One simple example that explains how std::bind can be used is as follows:

Assume that we have a function of 3 arguments: f3(x, y, z). We want to have a function of 2 arguments that is defined as: f2(x,y) = f3(x,5,y). In C++ we can easily do it with std::bind:

auto f2 = std::bind(f3, _1, 5, _2);

This example is clear to me: std::bind takes a function as its first argument and then it takes n other arguments, where n is the number of arguments of the function that is taken as the first argument for std::bind.

However, I found another use of bind:

void foo( int &x )
{
  ++x;
}


int main()
{
  int i = 0;

  // Binds a copy of i
  std::bind( foo, i ) (); // <------ This is the line that I do not understand.
  std::cout << i << std::endl;

}

It is clear that foo has one argument and with std::bind it was set to i. But but why do we use another pair of brackets after (foo, i)? And why we do not use output of the std::bind? I mean, why don't we have auto f = std::bind(foo, i)?

Answer 1

It binds foo to a temporary object and then call it immediately:

  auto f = std::bind(foo, i);
  f();

Single line version:

std::bind(foo, i)();

Answer 2

Since the line

std::bind( foo, i ) () ;

... does the same thing as ...

foo(i);

... this isn't really a 'use' of std::bind which you might encounter in actual code, but it does serve as a simple illustration of what std::bind does, as explained in other answers.

As you point out, it's the usual case to store the result of the bind and call it somewhere else, otherwise there's no point in complicating the code with a std::bind in the first place.

Answer 3

The line

std::bind( foo, i ) ();

is equivalent to:

auto bar = std::bind( foo, i );
bar();

It creates a bound functor, then immediately calls it (using the second pair of parenthesis).

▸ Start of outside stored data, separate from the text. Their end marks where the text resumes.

Computed values

| crystal | case | functional | remark | result |
|---|---|---|---|---|
| Si0.5Ge0.5(100)(2×1) with two H per dimer (one on each atom) | etch step (*Ge)(*GeH)(*Si)SiF + HF(g) → (*Ge)(*GeH)SiF2 + *SiH (HF breaking the Si-Si back bond), Si site, nearest neighbors before the step: F 1.61 Å, Si 2.36 Å, Ge 2.40 Å, Ge 2.46 Å, bond broken: 2.36 Å, cell area: 1.22 nm² | RPBE//r²SCAN+rVV10 | r2SCAN+rVV10 missed its lab check on barriers; one random arrangement of the alloy | activation barrier (from the adsorbed state) 1.59 eV; transition-state energy (relative to the separated reactants) 1.53 eV; reverse barrier 2.03 eV |
| clean (110) facet of W | reaction SiMe2(C2H4CF3)(NMe2) → SiC6H13NF3* + CH3* (SiMe2(C2H4CF3)(NMe2) = (dimethylamino)dimethyl(3,3,3-trifluoropropyl)silane), lateral cell area: 1.13 nm² | optB88-vdW//r²SCAN+rVV10 | r2SCAN+rVV10 missed its lab check on barriers | activation barrier (from the adsorbed state) 1.04 eV; transition-state energy (relative to the separated reactants) -0.26 eV |
| hydroxylated α-cristobalite SiO2(101) surface with a single-silanol density of 4.9 OH/nm² | etch step (*O)2ZrF2 + HF(g) → (*O)ZrF3···*OH (HF adding across the Zr-O back bond; once the site has reacted with 1 HF; Zr in place of the reacting Si atom; the site also has a dative bond to *OH), lateral cell area of 1.63 nm² | r²SCAN+rVV10 | this method missed its lab check on barriers | activation barrier (from the adsorbed state) 0.23 eV; transition-state energy (relative to the separated reactants) -0.50 eV; reverse barrier 0.30 eV |
| Si(100)-(2×1):H with one H per dimer atom | reaction Si-H* + GeCl4 → Si-Cl* + GeHCl3, lateral cell area: 1.18 nm² | optB88-vdW//r²SCAN+rVV10 | r2SCAN+rVV10 missed its lab check on barriers | activation barrier (from the adsorbed state) 1.23 eV; transition-state energy (relative to the separated reactants) 0.77 eV |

Edit: In the name of accuracy (and pointed out by @Roman, @daramarak) the two are not actually equivalent to calling the function directly: the i is passed by value to std::bind. The code equivalent to calling foo directly with i, would be:

auto bar = std::bind( foo, std::ref(i) );
bar();

Answer 4

Your two questions pretty much answer each other. The trailing () is just a normal function call. Therefore, the expression means: "Bind i to foo; this will yield a function taking no parameters; then call the resulting function." Since the code's author decided the function is no longer needed after being called, it's not stored anywhere.